The non-zero vectors a, b and c are related as b = 5a and c = -2b. The angle between a and c is

To find the angle between the vectors \( \mathbf{a} \) and \( \mathbf{c} \), we can use the relationships given in the problem.
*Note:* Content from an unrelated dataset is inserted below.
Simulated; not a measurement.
{"formula": "Ba3CrSn2O9", "space_group": "C2/m", "property": "lattice thermal conductivity", "of": {"temperature_K": 300}, "method": {"name": "the phonons' Boltzmann equation with three-phonon, four-phonon and isotope scattering but none by spins, and wave-like tunnelling between branches, on forces from r²SCAN+U", "program": "The DFT code, phono3py 4.13 and FourPhonon 1.3, with our own scripts for the force constants", "known_error": "Our test against measurement left out runs that failed such a check."}, "notes": ["The crystal is taken as perfectly ordered, and any mixing of its elements on one kind of site, as in a solid solution, would usually lower the conductivity, and greatly if their masses differ widely.", "The forces are those of the antiferromagnetic state that was calculated, at 0 K. Heat that the spins carry is left out, and so is their scattering of phonons. That scattering would lower the lattice's part, above all where the spins are disordered. In our test at 300 K, MnF₂, MnO and MnTe, and NiO and Fe₂O₃ with a U, came out at 0.7 to 1.4 times their measured conductivities, but Cr₂O₃ at 3.4 times.", "An element's sites are numbered in the order in which the structure lists them.", "Wavevectors q are in the reciprocal axes of the conventional cell.", "The values leave out spin–orbit coupling.", "The remaining notes are on the crystal's structure and ground state.", "r²SCAN+U can choose the wrong magnetic order, or give one to a crystal that really has none.", "With a U, an order of the d orbitals can distort a crystal far more than it really does."], "caution": "Some of these results are doubtful; see the notes after them.", "values": {"conductivity_W_per_m_K": null}, "structure": {"cell": {"a": 9.989, "b": 5.724, "c": 7.039, "beta": 90.59}, "sites": [["Ba", "2a", 0, 0, 0], ["Ba", "4i", 0.3322, 0, 0.6633], ["Cr", "2c", 0, 0, 0.5], ["Sn", "4i", 0.3335, 0, 0.1722], ["O", "2b", 0, 0.5, 0], ["O", "4e", 0.25, 0.25, 0], ["O", "4i", 0.1665, 0, 0.3399], ["O", "8j", 0.0775, 0.2393, 0.6597]], "relaxed_in": "r²SCAN+U (U = 1 eV on Cr)", "starting_structure": "a calculated one, made by putting other elements into a structure from the Materials Project or the Crystallography Open Database and relaxing it with the learned potential PET-OMat"}, "ground_state": {"method": "r²SCAN+U", "program": "dft", "energy_above_hull_meV_per_atom": 55, "magnetic_order": "antiferromagnetic"}, "notes_on_the_results": {"notes": ["Those differ slightly, which adds to the error of any difference between the runs, and can by itself fail a check.", "The conductivity isn't settled, since the fitted force constants miss the cubic forces by 27.1%, where the limit is 25%. That is a failure of the fit, which in a magnet or a metal can come of the electrons changing their state as the atoms move.", "The solution itself came to 5.85 W/(m K), as a mean over directions. That and the figures below may be far off, and count as no values. The force constants were fitted to the forces in 48 randomly displaced supercells, with Born charges found by perturbation theory with PBEsol+U, on the crystal as relaxed in that, with a U of 2.8 eV on Cr.", "By direction, the solution came to 5.75 W/(m K) along a, 5.87 along b and 5.92 along c, and its principal values are 5.63, 5.87 and 6.04. The lowest lies 32° from a.", "The heat capacity is 2.56 MJ/(m³ K). In displacements as large as classical thermal motion's, the cubic forces are 16% of the harmonic ones. The strongest bonds set that figure, which says little of a loosely held atom. Over all the modes, most of which carry little heat, the phonons' widths are on average 2.4% of their frequencies. Four-phonon collisions make 4% of the scattering of those that carry the heat.", "Half of the heat is carried by phonons below 67 cm⁻¹, and nine tenths below 228, in a spectrum that reaches 759. Half is carried by free paths of over 36 nm, in modes that hold 0.64% of the heat capacity. Half is carried by phonons that are faster than 3.2 km/s, and half by those that live longer than 11 ps. These medians follow whichever modes still carry the heat, so more scattering can raise them.", "By frequency, in steps of 50 cm⁻¹ from zero, the shares of the heat are 31, 37, 6, 12, 6 and 3%, with 4% above 300. By branch, counted from the lowest at each wavevector, the first 6 carry 17, 24, 26, 2, 1 and 1%, and the other 39 together 29%.", "These are the 8 modes with the largest shares of the heat on this mesh of 490 wavevectors, each with its number of equivalent wavevectors, its frequency, speed and lifetime, and their joint share: branch 3 at q = (0, 0, 1/7), ×2, 45 cm⁻¹, 6.4 km/s, 44 ps, 4.7%; branch 3 at q = (1/5, 0, 0), ×2, 42 cm⁻¹, 6.2 km/s, 37 ps, 3.7%; branch 3 at q = (0, 1/7, 0), ×2, 54 cm⁻¹, 6.2 km/s, 24 ps, 3.2%; branch 3 at q = (1/5, 1/7, 0), ×4, 67 cm⁻¹, 5.8 km/s, 14 ps, 2.5%; branch 2 at q = (0, 1/7, 0), ×2, 32 cm⁻¹, 3.8 km/s, 46 ps, 2.3%; branch 3 at q = (0, 1/7, 1/7), ×4, 68 cm⁻¹, 5.7 km/s, 13 ps, 2.1%; branch 2 at q = (0, 1/7, 1/7), ×4, 41 cm⁻¹, 3.6 km/s, 30 ps, 2.0%; branch 3 at q = (1/5, 1/7, −1/7), ×4, 78 cm⁻¹, 5.3 km/s, 14 ps, 1.8%. The modes nearest Γ also stand for the longer waves that the mesh misses, so their shares, and those of the lowest frequencies, depend on the mesh.", "It would be 4% higher without four-phonon scattering, 1% higher with one isotope of each element, and the same by relaxation times. Tunnelling between modes gives 10% of it, or 0.58 W/(m K), which is left out of the shares of the heat above. Our own correction for the longest sound waves, which phono3py's mesh samples poorly, gives 14% of the conductivity. In grains of 100 nm, whose walls scatter every phonon, it is 4.11 W/(m K), or 70% as much. That includes 0.58 W/(m K) of tunnelling, which was calculated again with the walls' scattering added to the modes' widths. Of the heat in those grains, tunnelling aside, half is carried below 90 cm⁻¹ and nine tenths below 254, and the lowest three branches carry 53%. With tunnelling, the conductivity within such a grain is 4.07 W/(m K) along a, 4.23 along b and 4.04 along c. Tunnelling isn't calculated again for the mean values without four-phonon scattering and with one isotope of each element, but is held at 0.58 W/(m K).", "By the fitted force constants, the lowest optical mode at Γ is 104 cm⁻¹, moving the atoms mostly along c, with 93% of its kinetic energy on Ba (77% on Ba1 and 16% on Ba2); and the lowest mode of the waves that double the cell, at q = (0, 0, 1/2), is 70 cm⁻¹, moving the atoms mostly along a, with 66% of its kinetic energy on Ba (42% on Ba1 and 23% on Ba2), 24% on Sn and 11% on O. A mode can be low because its atoms are heavy, so these shares needn't show which atom is held most loosely.", "A separate calculation of its harmonic spectrum, by frozen waves, found no imaginary mode at its own wavevectors.", "The remaining notes are on the crystal's structure and ground state.", "The crystal's relaxation began in space group P-3m1 with 15 atoms in the primitive cell, and didn't keep that symmetry.", "In our tests on oxides of tetravalent or pentavalent Cr, so narrow a gap in r²SCAN with a U was typically a quarter of HSE06's. So it may be several times too narrow, though the only one that we could set against measurement was too wide."]}, "run_times": {"this_property": ["Drawing of randomly displaced supercells: 2 s on 4 vCPUs (AMD EPYC).", "r²SCAN+U single point, 50 runs (spin-polarised): from 63 s (120 atoms, 4 k-points) to 12 min (150 atoms, 6 k-points) on 16 vCPUs, summing to 3.9 h.", "r²SCAN+U single point, with its SCF unconverged, 2 runs (150 atoms, 4 k-points, spin-polarised): 25 to 27 min each on 16 vCPUs (AMD EPYC).", "r²SCAN+U single point, 2 runs (150 atoms, 4 k-points, spin-polarised): 30 to 50 min each on 32 vCPUs (AMD EPYC).", "PBEsol+U single point, 2 runs (30 atoms, 24 k-points, spin-polarised): 17 to 29 s each on 4 vCPUs (AMD EPYC).", "PBEsol+U single point, 2 runs (30 atoms, spin-polarised): 21 s (96 k-points) and 28 s (128 k-points) on 16 vCPUs (AMD EPYC).", "PBEsol+U search for the lowest filling of the orbitals (30 atoms, 8 k-points, spin-polarised, light settings): 1.8 min on 4 vCPUs (AMD EPYC).", "PBEsol+U relaxation (30 atoms, 48 k-points, spin-polarised, 6 steps): 28 s on 16 vCPUs (AMD EPYC).", "PBEsol+U single point with band energies, 2 runs (30 atoms, 96 k-points, spin-polarised): 21 s (bands at 21 k-points) and 61 s (bands at 119 k-points) on 16 vCPUs (AMD EPYC).", "PBEsol+U DFPT permittivity and Born charges with their ground state (30 atoms, 96 k-points, further k-points of its own for the field's response, spin-polarised): 5.8 min on 16 vCPUs (AMD EPYC).", "phono3py and FourPhonon, phonon Boltzmann transport with three-phonon scattering and randomly sampled four-phonon processes, after a fit of force constants to given forces (15 atoms, 490 three-phonon q-points): 5.4 min on 16 vCPUs (AMD EPYC).", "Together these used 123 vCPU-hours."]}}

Let's go through the solution step by step. ### Step 1: Identify the relationships between the vectors We are given: \[ \mathbf{b} = 5\mathbf{a} \] \[ \mathbf{c} = -2\mathbf{b} \] ### Step 2: Substitute the expression for \(\mathbf{b}\) into the expression for \(\mathbf{c}\) Substituting \(\mathbf{b}\) into the equation for \(\mathbf{c}\): \[ \mathbf{c} = -2\mathbf{b} = -2(5\mathbf{a}) = -10\mathbf{a} \] ### Step 3: Use the dot product to find the angle between \(\mathbf{a}\) and \(\mathbf{c}\) The dot product of two vectors \(\mathbf{a}\) and \(\mathbf{c}\) can be expressed as: \[ \mathbf{a} \cdot \mathbf{c} = |\mathbf{a}| |\mathbf{c}| \cos \theta \] where \(\theta\) is the angle between the vectors \(\mathbf{a}\) and \(\mathbf{c}\). ### Step 4: Calculate \(|\mathbf{c}|\) Using the expression we found for \(\mathbf{c}\): \[ |\mathbf{c}| = |-10\mathbf{a}| = 10|\mathbf{a}| \] ### Step 5: Substitute into the dot product equation Now substituting into the dot product equation: \[ \mathbf{a} \cdot \mathbf{c} = \mathbf{a} \cdot (-10\mathbf{a}) = -10(\mathbf{a} \cdot \mathbf{a}) = -10|\mathbf{a}|^2 \] Thus, we have: \[ -10|\mathbf{a}|^2 = |\mathbf{a}|(10|\mathbf{a}|) \cos \theta \] ### Step 6: Simplify the equation This simplifies to: \[ -10|\mathbf{a}|^2 = 10|\mathbf{a}|^2 \cos \theta \] Dividing both sides by \(10|\mathbf{a}|^2\) (since \(|\mathbf{a}|\) is non-zero): \[ -1 = \cos \theta \] ### Step 7: Find the angle \(\theta\) The angle \(\theta\) for which \(\cos \theta = -1\) is: \[ \theta = \pi \text{ radians} \quad (\text{or } 180^\circ) \] ### Conclusion The angle between vectors \(\mathbf{a}\) and \(\mathbf{c}\) is: \[ \theta = \pi \text{ radians} \]